Soybean futures were down a modest 3 ¼ cents for the week. Soybean meal was down $5.70/ton or a sharp 1.8% this week.  Soy oil limited the damage to bean values with a 3.3% rally. Traders were exploring the idea that China would need to import more veg oils if domestic crush continues to be slow because of poor meal demand. The most bullish thing USDA did in the Friday reports was cut projected world soybean ending stocks back to 106.72 MMT from their 115.33 MMT number in December. A 5 MMT drop in Brazilian production was as expected, and a cut in Chinese imports by 2 MMT was not much of a surprise. The US ending stocks forecast was cut to a still considerable 910 million bushels courtesy of a 0.5 bpa drop in final soybean yield and a 200,000 acre reduction in harvested acres.  The Commitment of Traders report for the week ending Jan 8 showed the spec funds reducing their net short by 16,916 contracts for the week, leaving them net short 1,220 contracts.

Cotton futures were down almost 1.5% this week, with most of the losses coming on Monday and Thursday. The delayed Export Sales report on Thursday did show some increased Chinese purchase interest back at the end of December, but that was old news. The WASDE and Crop Production reports on Friday cut estimated US cotton yield to 838 pounds/acre from 860 in November and 905 last year. A couple hurricanes and some issues in Texas can do that! NASS hiked harvested acres, however, and production was only reduced 200,000 stat bales. They cut domestic use 100,000 bales, so ending stocks tightened from 4.4 million to 4.3 million. The cash price midpoint was dropped to 72 cents. The CFTC reports are still not up to current date, but the one released on Friday showed data through January 8 and indicated that the large spec funds had flipped their position from net long to net short 10,536 contracts.

Live cattle futures were up 1.5% this week, the second best ag performance. Cash cattle traded at $125 on Friday, up $1 from the previous week. There were also northern trades at $200.  Feeder cattle futures were up 1.1% for the week. The CME feeder cattle index was $141.69, down 17 cents for the week. Wholesale beef prices were mixed this week, with choice boxes up $1.09 or 0.5% while Select 600-900# carcass values were down $1.98 or 0.9%. The weekly beef production was up 3.7% from the previous week and 5.1% above the same week in 2018. Beef production YTD is down 1.2% on 1.5% smaller slaughter. Implied carcass weights would thus be a little heavier than last year, running counter to the narrative that muddy lots and winter storms have trimmed weights. There is some of that, but it must not be national in scope.
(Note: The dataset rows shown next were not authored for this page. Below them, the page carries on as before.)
Simulation summary

KTaS3 (Pnma) by DFT-HSE06 → calculated least direct gap 1.72 eV
BaBe2As2 (#139) by DFT-HSE06 → calculated least direct gap 0.81 eV
Lu2OSe2 (#11) by r²SCAN+rVV10 → calculated least direct gap 2.29 eV
AgAuF5 (#13) by DFT-r2SCAN → calculated least direct gap 0.81 eV
CoMnSe2 (P-3m1) by r²SCAN+rVV10 → calculated least direct gap 0.15 eV
Al2SiO2N2 (R3m) by DFT-HSE06 → calculated least direct gap 4.77 eV [experiment: Al2SiO2N2 (beta-sialon, P63/m): band gap 5.0 eV (ceramic)]
SiB2O5 (C2) by DFT-r2SCAN → calculated least direct gap 6.69 eV
BaZnSn2S6 (P1) by DFT-HSE06 → calculated least direct gap 2.85 eV
Na6O(SeO4)2 (#225) by DFT-HSE06 → calculated least direct gap 3.31 eV
ordered Cs0.5K0.5Sn (#15) by DFT-HSE06 → calculated least direct gap 1.40 eV
AlSiCN (#156) by DFT-HSE06 → calculated least direct gap 3.49 eV
Y2HfO5 (#9) by DFT-HSE06 → calculated least direct gap 4.74 eV, density 6.68 g/cm³
In4SnTeBr4 (#115) by HSEsol → calculated least direct gap 1.06 eV, density 5.49 g/cm³, energy above competing phases 37 meV/atom
BaMgZr2Se6 (#162) by DFT-HSE06 → calculated least direct gap 2.29 eV
Ba2SnBr3Cl3 (#62) by HSEsol → calculated least direct gap 4.44 eV, density 4.65 g/cm³, energy above competing phases 18 meV/atom
CrO2(OH) (#1) by DFT-HSE06 → calculated least direct gap 3.07 eV
PbHgTe2 (#62) by DFT-HSE06 → calculated least direct gap 1.44 eV
Be2MnO3 (Cmc21) by DFT-HSE06 → calculated least direct gap 5.29 eV
CsAuCl3 (P-1) by DFT-HSE06 → calculated least direct gap 1.00 eV
TlLaSe2 (Pmmn) by HSEsol → calculated least direct gap 2.24 eV, density 6.75 g/cm³, energy above competing phases 39 meV/atom
Al(OH)3 (#161) by r²SCAN+D4 → calculated least direct gap 6.44 eV
Bi3S4Br (C2/m) by DFT-HSE06 → calculated least direct gap 1.42 eV
Cs2ThF6 (#147) by DFT-HSE06 → calculated least direct gap 8.52 eV, density 4.80 g/cm³, energy above competing phases 49 meV/atom
CrVP2S6 (C2) by DFT-HSE06 → calculated least direct gap 2.23 eV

DFT results

Nb5Mo4 (P-3m1)
functional: DFT (PBEsol)
near-Fermi-level density of states (DOS, window half-width ≈ 0.2 eV): 0.602 states/eV per atom
Hill shear modulus: 83.08 GPa
Young's modulus (Voigt–Reuss–Hill average): 222.0 GPa
isotropic Poisson ratio (VRH): 0.336
polycrystalline P-wave velocity: 5.936 km/s
vt (polycrystal): 2.951 km/s

RhNi3Cu3Al (R3m)
functional: DFT (PBEsol)
theoretical electronic band gap: 0.0 eV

Calculated properties

We ran RPBE ΔSCF on r2SCAN+rVV10 geometries on a surface W atom (bonded to 10 W, and to C of the adsorbate; 0.1 Å above the adsorbate-free surface's top heavy atom; one of 2 alike) beside intact adsorbed 3-hexyne on clean W(110) surface (adsorbate coverage of 0.88 per nm²) (remark: its lab check passed, but had no case like this) and found that its W 4f7/2 binding energy (referenced to the Fermi level, calibrated to one measured line) is 31.34 eV and its W 4f7/2 binding energy shift relative to the substrate peak is -0.05 eV.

Lean hog futures posted another round of sharp losses, down 2.3% this week. The February futures contract is now discount to cash. That is a tremendous help for hedgers, who had been facing a $6 basis a few weeks ago. The CME Lean Hog index was $56.89 on Friday, down 51 cents from the previous week. The pork carcass cutout value lost $2.17 per cwt this week, or 3.2%. It is already cheaper than any year since the PED outbreak, but seems to be following the seasonal lower. The picnics and hams took a turn as the weak links. Pork production this week was up 5.4% from the previous week and 5.3 larger than the same week in 2018. Packers were trying to catch up after losing some through put to the weather the previous week. Pork production for the year to date is up 1.5% from last year on 1.8% more slaughter. Yes, that means average carcass weights might be a little lighter.

Market Watch

We start off with the Export Inspections report on Monday morning. Wednesday will show weekly EIA report, with November export data finally reported by Census. The Export Sales report will be released on Thursday (also Valentine’s Day), showing data for the first week of January.  Thursday will also mark the expiration of the Feb live hog futures contract.  NOPA crush is scheduled for release on Friday.